As per the concept, "The Effects of Changes in Foreign Exchange Rates" exchange differences arising on reporting an enterpise's monetary items at rates different from those at which they were initially recorded during the period, should be recognized as income or expenses in the period in which they arise. Thus, in this case sale is made on December 20, 2017 whereas payment was received on January 10,2018. The exchange differences arising in such case will be treated as Income or Expense.

Given Information,

  • Butanta Company sold parts to a foreign customer at 55,000 ostras on December 20, 2017. (The Exchange rate on that day is $1.15 per 1 ostra.)
  • Exchange Rate at the end of the year 2017 is $1.12 per 1 ostra.
  • Exhange Rate on the date of receipt of payment is $1.08 per 1 ostra.

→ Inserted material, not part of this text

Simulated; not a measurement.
{"material": "amorphous Ti₈₃Nb₁₇ oxide", "family": "optical oxide films and glasses", "design": {"base": "Ti", "second": "Nb", "second_percent": 17, "third": null, "third_percent": 0, "fourth": null, "fourth_percent": 0}, "nominal_atomic_percent": {"Nb": 5.51, "O": 67.59, "Ti": 26.9}, "method": "One cell of this glass, which learned potentials quenched from the melt and DFT then relaxed. One cell's values scatter about the glass's. Springs kept the hot anions from pairing. So fast a quench leaves more disorder than a real glass has, and the composition may really crystallise or unmix. VASP then calculated the cells in r²SCAN+rVV10 at one k-point, without spin. A cell counts as relaxed if no force is over 0.15 eV/Å. A learned potential proposes how the ions follow a strain or a field, and directions in which it slides are pinned. That can leave one cell's modulus a fifth too high. The moduli are Voigt's averages, an upper bound. Neighbours are counted within 1.32 times the cation's usual distance to its three nearest anions, and their means are over the cations. The mean bond length averages each kind of bond's median. The formation energy is from the elements' crystals and molecules, whose runs had their own cutoff and k-meshes, with no correction. The electrons' responses are plain r²SCAN's. The spectrum is of independent electrons on a finer mesh, with the empty bands raised by HSE06's shift. Tauc's line is fitted where α is 30,000 to 200,000 per cm, and no gap is given where it ends well below the cells' lowest transitions. The index is at 633 nm, from ε∞ in a finite field, with that spectrum's dispersion.", "check_against_measurements": {"summary": "Against measurements on dense films and bulk glasses of oxides and oxynitrides, this method's mean error, and its root-mean-square error in a change, were: density 1% low and 5% (45 cases); Young's modulus 18% low and 21% (29 cases); index 1% high and 3% (34 cases); dielectric constant κ 3% low and 37% (76 cases); Tauc gap 13% low and 23% (31 cases, and 1 with no value). Over amorphous materials of all sorts, they were 1% high and 2% for 50 bond lengths, and 1% high and 13% for 53 coordination numbers. No formation energy or thermal conductivity was compared.", "properties": {"density": {"bar": "met", "least_change_taken_as_resolved": "12%"}, "Young's modulus": {"bar": "missed, with an error in a change of 21% (23% among films), against a bar of 11% and 64% for predicting no change", "least_change_taken_as_resolved": "26%"}, "refractive index": {"bar": "missed, with an error in a change of 4.1% among films, against a bar of 3.5% and 19% for predicting no change", "least_change_taken_as_resolved": "7%"}, "dielectric constant κ": {"bar": "missed, with an error in a change of 37% (45% among films), against a bar of 15% and 90% for predicting no change", "least_change_taken_as_resolved": "57%"}, "Tauc gap": {"bar": "missed, with an error in a change of 23%, against a bar of 9% and 39% for predicting no change", "least_change_taken_as_resolved": "26%"}, "mean bond length": {"bar": "missed, with an error in a change of 2.7% among films, against a bar of 2% and 22% for predicting no change", "least_change_taken_as_resolved": "4%"}, "mean coordination number": {"bar": "missed, with an error in a change of 13% (15% among films), against a bar of 10% and 69% for predicting no change", "least_change_taken_as_resolved": "17%"}}}, "atoms_in_the_cell": {"Nb": 6, "O": 69, "Ti": 27}, "density_g_per_cm3": 4.212, "youngs_modulus_gpa": 126.663, "mean_coordination": 5.818, "mean_bond_length_angstrom": 1.949, "formation_energy_ev_per_atom": -3.198, "static_dielectric_constant": 36.241, "refractive_index": 2.453, "tauc_gap_ev": 3.96, "bulk_modulus_gpa": 105.591, "shear_modulus_gpa": 48.714, "electronic_dielectric_constant": 5.639, "hse06_gap_between_levels_at_gamma_ev": 3.93, "failures": [], "structure_from_the_learned_potential": {"cubic_cell_side_angstrom": 10.53, "positions_angstrom": {"Nb": [[2.742, 6.466, 0.215], [7.932, 4.473, 0.868], [4.016, 1.3, 5.246], [10.158, 0.799, 9.078], [7.176, 1.842, 2.862], [1.329, 5.008, 2.83]], "O": [[7.15, 6.109, 1.507], [4.462, 7.2, 1.119], [6.078, 4.684, 10.366], [6.77, 2.59, 1.15], [4.09, 3.318, 5.659], [0.817, 6.814, 10.217], [8.227, 3.937, 9.409], [9.043, 7.79, 10.086], [2.221, 1.478, 5.906], [1.392, 7.692, 7.707], [6.075, 7.074, 6.274], [7.863, 0.419, 6.347], [4.01, 5.927, 9.466], [5.443, 10.279, 5.747], [0.166, 6.47, 2.666], [3.283, 6.002, 6.692], [5.589, 2.142, 3.991], [3.73, 10.415, 4.001], [1.819, 0.945, 1.015], [2.712, 4.814, 4.163], [6.803, 0.018, 2.559], [9.022, 1.116, 2.777], [8.579, 10.402, 9.535], [2.195, 9.49, 6.307], [0.744, 3.107, 2.225], [1.897, 4.749, 0.948], [10.091, 1.862, 0.067], [6.263, 9.872, 8.518], [4.085, 8.249, 7.565], [9.785, 5.991, 7.84], [7.994, 2.618, 4.521], [0.688, 8.824, 1.326], [6.915, 2.354, 7.383], [9.022, 8.444, 2.373], [4.372, 1.268, 7.247], [4.567, 4.107, 2.058], [7.498, 8.812, 4.809], [8.528, 4.187, 6.505], [0.715, 4.219, 6.729], [3.148, 2.288, 3.6], [10.461, 4.366, 4.17], [6.283, 7.228, 9.028], [1.874, 8.326, 3.872], [4.485, 1.329, 1.53], [5.967, 4.907, 4.452], [0.841, 6.614, 5.423], [0.545, 4.08, 9.534], [10.195, 1.831, 5.216], [1.08, 0.294, 3.516], [0.748, 9.681, 9.312], [3.207, 9.454, 1.775], [6.786, 8.542, 0.606], [5.273, 2.42, 9.37], [9.581, 2.255, 7.875], [10.308, 10.499, 7.04], [3.935, 7.682, 4.798], [8.469, 6.28, 5.17], [5.612, 8.195, 3.22], [2.602, 6.605, 2.228], [9.497, 5.383, 0.719], [5.983, 4.941, 7.494], [8.523, 3.561, 2.429], [3.112, 2.868, 10.454], [3.195, 0.022, 9.264], [2.804, 8.232, 9.95], [3.059, 3.594, 7.925], [1.446, 1.763, 8.983], [8.742, 8.409, 7.684], [10.146, 9.267, 4.899]], "Ti": [[6.138, 0.603, 7.322], [3.003, 0.829, 2.541], [7.567, 8.849, 9.399], [7.22, 8.82, 2.399], [4.869, 6.619, 7.785], [2.306, 7.645, 5.794], [10.355, 7.489, 8.629], [1.215, 2.863, 0.257], [3.62, 8.043, 2.906], [0.397, 9.158, 3.199], [2.617, 9.17, 8.196], [4.49, 3.915, 3.861], [0.834, 0.326, 5.595], [9.915, 2.519, 3.438], [1.997, 9.792, 0.322], [8.54, 2.261, 6.205], [2.615, 4.307, 6.392], [9.99, 7.225, 1.081], [8.781, 9.357, 6.124], [7.018, 5.417, 5.807], [4.855, 2.852, 0.712], [5.705, 8.522, 5.108], [10.045, 5.423, 5.644], [3.272, 1.973, 8.774], [5.887, 6.608, 0.216], [9.95, 4.114, 8.232], [6.494, 3.657, 8.693]]}}, "structure_relaxed_by_dft": {"cubic_cell_side_angstrom": 10.52, "positions_angstrom": {"Nb": [[2.738, 6.455, 0.217], [7.932, 4.465, 0.864], [4.022, 1.292, 5.237], [10.163, 0.802, 9.048], [7.169, 1.854, 2.856], [1.32, 5.018, 2.835]], "O": [[7.21, 6.135, 1.508], [4.462, 7.177, 1.123], [6.083, 4.71, 10.366], [6.776, 2.601, 1.124], [4.065, 3.312, 5.655], [0.799, 6.808, 10.21], [8.225, 3.945, 9.396], [9.025, 7.765, 10.078], [2.205, 1.494, 5.876], [1.398, 7.697, 7.685], [6.081, 7.077, 6.273], [7.848, 0.416, 6.353], [3.968, 5.918, 9.433], [5.436, 10.267, 5.747], [0.167, 6.494, 2.685], [3.305, 5.985, 6.674], [5.557, 2.139, 4.009], [3.726, 10.405, 3.993], [1.803, 0.942, 1.001], [2.703, 4.803, 4.149], [6.78, 0.025, 2.588], [9.005, 1.122, 2.754], [8.569, 10.401, 9.53], [2.209, 9.501, 6.294], [0.74, 3.11, 2.221], [1.892, 4.748, 0.956], [10.071, 1.879, 0.052], [6.239, 9.866, 8.527], [4.075, 8.243, 7.547], [9.8, 5.996, 7.814], [7.956, 2.597, 4.517], [0.693, 8.807, 1.327], [6.897, 2.359, 7.372], [9.029, 8.447, 2.376], [4.361, 1.263, 7.241], [4.559, 4.098, 2.064], [7.496, 8.821, 4.785], [8.508, 4.191, 6.492], [0.692, 4.192, 6.71], [3.118, 2.29, 3.577], [10.433, 4.354, 4.16], [6.273, 7.226, 9.033], [1.891, 8.317, 3.879], [4.485, 1.321, 1.539], [5.963, 4.906, 4.463], [0.886, 6.555, 5.411], [0.592, 4.062, 9.491], [10.164, 1.812, 5.203], [1.069, 0.269, 3.517], [0.738, 9.656, 9.304], [3.199, 9.435, 1.767], [6.794, 8.553, 0.627], [5.269, 2.437, 9.362], [9.562, 2.268, 7.856], [10.294, 10.486, 7.035], [3.948, 7.677, 4.801], [8.475, 6.307, 5.18], [5.61, 8.189, 3.216], [2.602, 6.593, 2.232], [9.532, 5.335, 0.732], [5.974, 4.942, 7.481], [8.501, 3.559, 2.441], [3.103, 2.856, 10.444], [3.203, 0.017, 9.277], [2.799, 8.219, 9.93], [3.035, 3.586, 7.917], [1.444, 1.721, 8.93], [8.727, 8.402, 7.681], [10.158, 9.226, 4.918]], "Ti": [[6.134, 0.603, 7.326], [2.975, 0.835, 2.536], [7.555, 8.866, 9.412], [7.226, 8.827, 2.437], [4.86, 6.606, 7.775], [2.315, 7.642, 5.786], [10.35, 7.497, 8.625], [1.208, 2.871, 0.269], [3.629, 8.033, 2.901], [0.388, 9.105, 3.191], [2.618, 9.177, 8.18], [4.48, 3.915, 3.871], [0.84, 0.327, 5.569], [9.91, 2.516, 3.43], [2.01, 9.766, 0.316], [8.527, 2.249, 6.205], [2.59, 4.302, 6.384], [9.96, 7.191, 1.079], [8.777, 9.343, 6.122], [7.021, 5.421, 5.809], [4.848, 2.845, 0.724], [5.701, 8.516, 5.105], [10.033, 5.417, 5.634], [3.272, 1.971, 8.761], [5.918, 6.63, 0.238], [9.939, 4.123, 8.226], [6.49, 3.661, 8.684]]}}, "run_times": ["melt and quench on the learned potential PET-MAD-S 1.6 (with VASP's single points, to correct its pressure), 6 runs (98 to 102 atoms): 7,052 to 11,091 s each on 4 vCPUs (AMD EPYC).", "r²SCAN+rVV10 relaxation in VASP, 6 runs (98 to 102 atoms): 688 to 1,070 s each on 16 vCPUs (AMD EPYC, Intel Xeon).", "r²SCAN response to a field in VASP, 4 runs (98 to 102 atoms): 1,358 to 2,950 s each on 16 vCPUs (AMD EPYC, Intel Xeon).", "r²SCAN+rVV10 force constants in VASP, 4 runs (98 to 102 atoms): 827 to 2,425 s each on 16 vCPUs (AMD EPYC).", "r²SCAN+rVV10 elastic constants in VASP, 6 runs (98 to 102 atoms): 1,612 to 3,841 s each on 16 vCPUs (AMD EPYC, Intel Xeon).", "HSE06 levels in VASP, 4 runs (98 to 102 atoms): 274 to 388 s each on 16 vCPUs (AMD EPYC, Intel Xeon).", "r²SCAN optical spectrum in VASP, 4 runs (98 to 102 atoms): 700 to 956 s each on 16 vCPUs (AMD EPYC, Intel Xeon)."]}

Effect of Fluctuation in Exchange Rate on 2017 Income Statement :

  1. As on the date of sale, Exchange rate is more when compared to exchange rate at the end of the year i.e., $1.15 > $1.12. So we can say that, by year end Foreign exchange rate has been decreased.
  2. Therefore the differences [ (1.15-1.12)*55000] 1650 ostras shall be treated as Foreign Exchange Loss.
  3. The Respective amount i.e., 1650 ostras will be debited to Income Statement as it is a loss. It will be debited with the head "Foreign Exhange Loss".

Effect of Fluctuation in Exchange Rate on 2018 Income Statement :

  1. As on the date of sale, Exchange rate is more when compared to exchange rate at the end of the year i.e., $1.12 > $1.08. So we can say that, by year end Foreign exchange rate has been decreased.
  2. Therefore the differences [ (1.12-1.08)*55000] 2200 ostras shall be treated as Foreign Exchange Loss.
  3. The Respective amount i.e., 1650 ostras will be debited to Income Statement as it is a loss. It will be debited with the head "Foreign Exhange Loss".